Original bug ID: 7638
Reporter: @xavierleroy
Status: resolved (set by @xavierleroy on 2017-09-28T09:44:41Z)
Resolution: fixed
Priority: normal
Severity: major
Platform: Mingw64
OS: Windows 64
OS Version: 10
Version: 4.06.0 +dev/beta1/beta2/rc1
Target version: 4.06.0 +dev/beta1/beta2/rc1
Fixed in version: 4.06.0 +dev/beta1/beta2/rc1
Category: platform support (windows, cross-compilation, etc)
Monitored by: @gasche

Bug description

Consider:

let crashme v =
ignore (Sys.getenv v)

let _ =
let th = Thread.create crashme "no such variable" in
Thread.join th

Compile this program to bytecode using the Mingw64 port of OCaml and the trunk current at the time of this PR, i.e. 4.06.0+dev. On a Windows 10 machine (ocaml-mingw-64-b from Inria's CI pool, to be exact), the program crashes reproducibly.

Running it under a debugger shows a segfault in the call to longjmp() from caml_raise(), corresponding to Sys.getenv raising Not_found.

A similar issue shows up with lib-threads/socketsbuf.ml from the OCaml test suite.

The program works fine when compiled to native code.

This might be an instance of the setjmp/longmp problem reported here: https://sourceforge.net/p/mingw-w64/bugs/406/

Indeed, the problem goes away if, as suggested in the problem report above, the bytecode interpreter is modified to use __builtin_setjmp and __builtin_longjmp instead of setjmp/longjmp. Note however that those GCC builtins are undocumented.

* WHAT YOU WILL DO: List every field in the bug report above whose name contains the word "version," capitalized or not, and give the value of each.

* DATA:
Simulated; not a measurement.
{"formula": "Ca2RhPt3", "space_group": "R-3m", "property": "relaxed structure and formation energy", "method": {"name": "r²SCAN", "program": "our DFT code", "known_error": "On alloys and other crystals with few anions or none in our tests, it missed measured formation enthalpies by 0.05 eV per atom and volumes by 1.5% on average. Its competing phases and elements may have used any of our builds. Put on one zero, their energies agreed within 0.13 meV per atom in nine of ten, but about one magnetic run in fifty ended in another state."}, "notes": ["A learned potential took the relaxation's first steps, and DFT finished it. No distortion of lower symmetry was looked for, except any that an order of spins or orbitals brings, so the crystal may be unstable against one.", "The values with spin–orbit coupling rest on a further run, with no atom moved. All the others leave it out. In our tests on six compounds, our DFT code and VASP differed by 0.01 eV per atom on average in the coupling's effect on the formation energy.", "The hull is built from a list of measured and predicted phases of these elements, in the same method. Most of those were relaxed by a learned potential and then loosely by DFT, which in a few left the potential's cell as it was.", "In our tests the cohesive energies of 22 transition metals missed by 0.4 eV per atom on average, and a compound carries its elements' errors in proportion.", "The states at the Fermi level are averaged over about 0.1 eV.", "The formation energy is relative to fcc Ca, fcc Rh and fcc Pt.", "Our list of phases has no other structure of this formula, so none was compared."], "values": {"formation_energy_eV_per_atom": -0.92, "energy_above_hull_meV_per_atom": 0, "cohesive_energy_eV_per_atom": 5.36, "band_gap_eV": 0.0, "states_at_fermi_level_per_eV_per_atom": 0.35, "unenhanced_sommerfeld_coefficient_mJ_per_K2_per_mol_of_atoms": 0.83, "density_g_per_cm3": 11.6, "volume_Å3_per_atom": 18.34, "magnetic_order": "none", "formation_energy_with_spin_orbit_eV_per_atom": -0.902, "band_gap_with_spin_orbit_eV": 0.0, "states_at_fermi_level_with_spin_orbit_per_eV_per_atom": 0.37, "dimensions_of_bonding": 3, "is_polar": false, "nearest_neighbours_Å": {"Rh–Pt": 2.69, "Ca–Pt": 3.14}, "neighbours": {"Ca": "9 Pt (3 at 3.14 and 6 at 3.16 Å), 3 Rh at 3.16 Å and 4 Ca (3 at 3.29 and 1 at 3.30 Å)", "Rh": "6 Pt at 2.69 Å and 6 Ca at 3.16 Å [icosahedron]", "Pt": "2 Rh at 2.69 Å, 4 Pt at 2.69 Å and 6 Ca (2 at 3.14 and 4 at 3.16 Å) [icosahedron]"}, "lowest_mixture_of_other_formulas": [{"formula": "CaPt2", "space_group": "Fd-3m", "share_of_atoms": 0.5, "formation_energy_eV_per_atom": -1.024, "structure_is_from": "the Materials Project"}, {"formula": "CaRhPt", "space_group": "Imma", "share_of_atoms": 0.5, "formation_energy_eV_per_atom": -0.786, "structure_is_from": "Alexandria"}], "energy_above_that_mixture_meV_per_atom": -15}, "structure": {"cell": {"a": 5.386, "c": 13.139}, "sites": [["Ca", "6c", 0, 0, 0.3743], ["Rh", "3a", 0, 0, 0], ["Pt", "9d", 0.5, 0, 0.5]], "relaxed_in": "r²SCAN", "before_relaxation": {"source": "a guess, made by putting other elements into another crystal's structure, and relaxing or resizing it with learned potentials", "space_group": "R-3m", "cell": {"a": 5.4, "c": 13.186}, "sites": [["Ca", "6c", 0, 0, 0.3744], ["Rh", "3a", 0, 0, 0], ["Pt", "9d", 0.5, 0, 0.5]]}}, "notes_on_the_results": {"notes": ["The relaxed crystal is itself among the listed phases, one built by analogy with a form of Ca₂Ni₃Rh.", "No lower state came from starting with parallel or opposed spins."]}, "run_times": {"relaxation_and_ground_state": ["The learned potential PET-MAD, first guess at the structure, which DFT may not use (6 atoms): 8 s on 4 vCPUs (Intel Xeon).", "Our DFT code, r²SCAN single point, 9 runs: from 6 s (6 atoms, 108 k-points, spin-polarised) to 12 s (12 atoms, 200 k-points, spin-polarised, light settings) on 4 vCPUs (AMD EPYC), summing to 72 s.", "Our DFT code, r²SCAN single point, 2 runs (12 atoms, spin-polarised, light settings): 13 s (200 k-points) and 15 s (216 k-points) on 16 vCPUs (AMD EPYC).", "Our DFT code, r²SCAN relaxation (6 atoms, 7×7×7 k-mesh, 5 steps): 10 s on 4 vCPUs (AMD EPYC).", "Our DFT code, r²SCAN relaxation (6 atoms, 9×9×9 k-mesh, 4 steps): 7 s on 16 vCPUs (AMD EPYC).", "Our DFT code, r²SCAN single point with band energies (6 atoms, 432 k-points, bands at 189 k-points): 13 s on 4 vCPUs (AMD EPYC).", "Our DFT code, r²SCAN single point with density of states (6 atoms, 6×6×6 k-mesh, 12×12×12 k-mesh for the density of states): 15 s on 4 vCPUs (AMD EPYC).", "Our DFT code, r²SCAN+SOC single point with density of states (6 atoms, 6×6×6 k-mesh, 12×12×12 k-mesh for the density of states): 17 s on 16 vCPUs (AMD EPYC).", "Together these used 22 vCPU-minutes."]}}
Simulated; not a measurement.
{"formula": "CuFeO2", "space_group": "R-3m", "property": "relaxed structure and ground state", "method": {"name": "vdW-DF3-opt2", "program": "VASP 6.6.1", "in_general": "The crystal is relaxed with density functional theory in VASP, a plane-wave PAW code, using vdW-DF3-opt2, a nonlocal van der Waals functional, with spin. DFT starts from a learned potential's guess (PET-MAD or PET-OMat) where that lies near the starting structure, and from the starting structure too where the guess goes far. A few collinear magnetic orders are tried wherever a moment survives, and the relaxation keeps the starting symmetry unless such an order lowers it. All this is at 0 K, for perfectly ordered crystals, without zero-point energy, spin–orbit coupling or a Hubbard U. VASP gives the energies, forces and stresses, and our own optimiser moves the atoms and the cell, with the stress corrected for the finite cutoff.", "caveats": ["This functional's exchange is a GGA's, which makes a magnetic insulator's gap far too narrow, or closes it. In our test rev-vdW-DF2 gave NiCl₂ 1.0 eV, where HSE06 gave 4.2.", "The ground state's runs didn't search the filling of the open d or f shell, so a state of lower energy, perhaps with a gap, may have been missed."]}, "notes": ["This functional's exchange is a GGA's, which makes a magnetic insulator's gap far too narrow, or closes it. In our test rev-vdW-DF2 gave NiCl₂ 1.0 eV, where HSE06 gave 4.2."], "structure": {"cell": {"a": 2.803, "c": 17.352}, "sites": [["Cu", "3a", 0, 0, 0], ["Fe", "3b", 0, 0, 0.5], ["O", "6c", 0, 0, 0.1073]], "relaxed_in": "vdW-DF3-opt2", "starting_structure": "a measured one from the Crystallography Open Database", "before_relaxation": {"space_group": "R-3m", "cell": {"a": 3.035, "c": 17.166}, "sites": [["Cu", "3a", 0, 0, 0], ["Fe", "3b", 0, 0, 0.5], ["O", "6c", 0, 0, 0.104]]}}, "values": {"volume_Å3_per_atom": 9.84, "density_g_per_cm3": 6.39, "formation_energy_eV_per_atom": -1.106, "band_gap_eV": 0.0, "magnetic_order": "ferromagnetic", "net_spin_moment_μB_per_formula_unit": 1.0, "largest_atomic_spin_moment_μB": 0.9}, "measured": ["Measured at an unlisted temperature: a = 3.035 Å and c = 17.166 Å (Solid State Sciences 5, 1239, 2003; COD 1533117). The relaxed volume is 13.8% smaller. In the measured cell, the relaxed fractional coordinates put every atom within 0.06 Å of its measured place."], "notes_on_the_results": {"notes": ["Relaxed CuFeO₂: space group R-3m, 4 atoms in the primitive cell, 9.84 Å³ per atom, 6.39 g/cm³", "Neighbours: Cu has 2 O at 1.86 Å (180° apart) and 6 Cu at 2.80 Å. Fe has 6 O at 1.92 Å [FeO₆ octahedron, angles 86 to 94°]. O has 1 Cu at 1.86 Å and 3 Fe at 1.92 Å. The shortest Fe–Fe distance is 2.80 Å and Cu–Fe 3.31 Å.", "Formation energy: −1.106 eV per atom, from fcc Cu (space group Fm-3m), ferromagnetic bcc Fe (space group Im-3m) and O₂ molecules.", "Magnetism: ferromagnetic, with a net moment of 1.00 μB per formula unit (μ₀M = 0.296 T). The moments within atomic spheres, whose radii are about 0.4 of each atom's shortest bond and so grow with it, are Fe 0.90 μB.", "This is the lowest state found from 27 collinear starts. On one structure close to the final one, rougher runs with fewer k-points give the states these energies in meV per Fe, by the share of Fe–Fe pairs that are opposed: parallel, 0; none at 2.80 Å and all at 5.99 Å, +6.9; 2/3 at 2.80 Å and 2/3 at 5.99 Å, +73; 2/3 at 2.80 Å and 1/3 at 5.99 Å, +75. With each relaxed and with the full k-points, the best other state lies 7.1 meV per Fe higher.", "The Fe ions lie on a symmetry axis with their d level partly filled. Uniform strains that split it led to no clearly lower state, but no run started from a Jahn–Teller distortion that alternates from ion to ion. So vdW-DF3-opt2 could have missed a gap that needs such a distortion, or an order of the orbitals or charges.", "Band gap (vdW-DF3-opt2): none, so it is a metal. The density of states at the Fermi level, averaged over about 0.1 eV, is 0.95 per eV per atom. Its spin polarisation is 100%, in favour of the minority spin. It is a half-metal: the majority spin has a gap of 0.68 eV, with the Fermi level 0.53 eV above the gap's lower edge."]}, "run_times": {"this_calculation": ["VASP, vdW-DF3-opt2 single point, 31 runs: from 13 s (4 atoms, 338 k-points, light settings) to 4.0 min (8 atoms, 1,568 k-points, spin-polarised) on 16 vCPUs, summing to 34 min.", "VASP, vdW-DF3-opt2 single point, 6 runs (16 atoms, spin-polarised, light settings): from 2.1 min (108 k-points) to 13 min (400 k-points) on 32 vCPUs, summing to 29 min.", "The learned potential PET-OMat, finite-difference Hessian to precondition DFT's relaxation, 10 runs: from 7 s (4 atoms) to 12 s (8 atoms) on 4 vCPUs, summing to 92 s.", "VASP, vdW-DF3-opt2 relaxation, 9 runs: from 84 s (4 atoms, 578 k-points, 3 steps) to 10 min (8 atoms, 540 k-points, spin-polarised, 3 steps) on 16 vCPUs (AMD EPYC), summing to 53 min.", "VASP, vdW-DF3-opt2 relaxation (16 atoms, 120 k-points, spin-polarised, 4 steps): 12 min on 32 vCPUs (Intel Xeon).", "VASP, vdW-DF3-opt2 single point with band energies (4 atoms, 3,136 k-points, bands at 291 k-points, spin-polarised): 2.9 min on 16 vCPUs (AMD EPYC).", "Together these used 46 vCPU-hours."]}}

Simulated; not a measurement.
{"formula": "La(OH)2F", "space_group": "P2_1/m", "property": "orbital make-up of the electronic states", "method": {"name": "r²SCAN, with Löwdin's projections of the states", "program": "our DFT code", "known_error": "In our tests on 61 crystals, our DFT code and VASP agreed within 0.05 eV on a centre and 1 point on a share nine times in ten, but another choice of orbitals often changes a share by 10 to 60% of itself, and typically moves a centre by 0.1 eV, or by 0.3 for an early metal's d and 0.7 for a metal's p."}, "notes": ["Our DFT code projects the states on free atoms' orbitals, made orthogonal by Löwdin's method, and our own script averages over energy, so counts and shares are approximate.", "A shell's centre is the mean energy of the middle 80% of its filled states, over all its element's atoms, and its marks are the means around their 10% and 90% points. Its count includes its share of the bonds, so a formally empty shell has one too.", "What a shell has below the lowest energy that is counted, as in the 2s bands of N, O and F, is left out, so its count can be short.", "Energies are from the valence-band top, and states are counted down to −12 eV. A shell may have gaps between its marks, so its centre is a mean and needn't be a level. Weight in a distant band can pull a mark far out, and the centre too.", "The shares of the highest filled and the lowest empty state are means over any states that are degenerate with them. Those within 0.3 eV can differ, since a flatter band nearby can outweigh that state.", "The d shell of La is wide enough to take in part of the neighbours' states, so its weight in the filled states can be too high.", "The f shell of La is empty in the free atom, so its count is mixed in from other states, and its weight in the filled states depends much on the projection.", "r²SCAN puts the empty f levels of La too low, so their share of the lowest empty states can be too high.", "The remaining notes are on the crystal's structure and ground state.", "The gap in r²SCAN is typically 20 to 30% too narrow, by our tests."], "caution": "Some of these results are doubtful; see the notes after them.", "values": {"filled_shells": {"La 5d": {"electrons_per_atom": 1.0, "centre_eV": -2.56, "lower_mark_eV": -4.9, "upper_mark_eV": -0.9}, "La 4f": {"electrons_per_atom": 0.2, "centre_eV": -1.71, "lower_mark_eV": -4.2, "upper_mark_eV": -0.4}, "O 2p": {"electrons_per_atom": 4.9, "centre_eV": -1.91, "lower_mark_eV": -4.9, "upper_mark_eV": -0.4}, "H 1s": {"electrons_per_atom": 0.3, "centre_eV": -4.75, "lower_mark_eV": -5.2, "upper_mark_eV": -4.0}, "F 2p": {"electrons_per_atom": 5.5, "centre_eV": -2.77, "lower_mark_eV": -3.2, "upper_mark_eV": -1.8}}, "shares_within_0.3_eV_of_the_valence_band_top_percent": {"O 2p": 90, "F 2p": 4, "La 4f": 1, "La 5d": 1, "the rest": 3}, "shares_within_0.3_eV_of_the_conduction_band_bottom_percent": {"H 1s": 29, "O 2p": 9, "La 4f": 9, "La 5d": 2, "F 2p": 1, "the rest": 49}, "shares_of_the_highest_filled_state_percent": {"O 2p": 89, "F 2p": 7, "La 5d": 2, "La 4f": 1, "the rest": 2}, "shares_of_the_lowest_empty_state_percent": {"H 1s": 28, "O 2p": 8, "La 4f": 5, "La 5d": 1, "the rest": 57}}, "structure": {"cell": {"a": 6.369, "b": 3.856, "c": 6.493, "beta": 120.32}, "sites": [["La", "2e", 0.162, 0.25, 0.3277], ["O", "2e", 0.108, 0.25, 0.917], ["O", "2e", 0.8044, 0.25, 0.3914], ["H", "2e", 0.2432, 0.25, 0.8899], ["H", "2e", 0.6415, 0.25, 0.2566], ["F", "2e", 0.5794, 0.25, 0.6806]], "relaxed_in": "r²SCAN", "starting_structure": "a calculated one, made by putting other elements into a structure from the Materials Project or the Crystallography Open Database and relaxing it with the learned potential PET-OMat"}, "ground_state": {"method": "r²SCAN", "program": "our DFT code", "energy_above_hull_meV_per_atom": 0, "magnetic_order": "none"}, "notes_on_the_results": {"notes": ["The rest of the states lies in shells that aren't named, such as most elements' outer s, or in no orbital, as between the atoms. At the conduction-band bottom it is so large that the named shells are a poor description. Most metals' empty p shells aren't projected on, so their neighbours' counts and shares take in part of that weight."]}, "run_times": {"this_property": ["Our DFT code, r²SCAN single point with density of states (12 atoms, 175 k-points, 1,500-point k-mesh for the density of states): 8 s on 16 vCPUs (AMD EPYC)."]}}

* ANSWER SECTION:
OS Version: 10
Version: 4.06.0 +dev/beta1/beta2/rc1
Target version: 4.06.0 +dev/beta1/beta2/rc1
Fixed in version: 4.06.0 +dev/beta1/beta2/rc1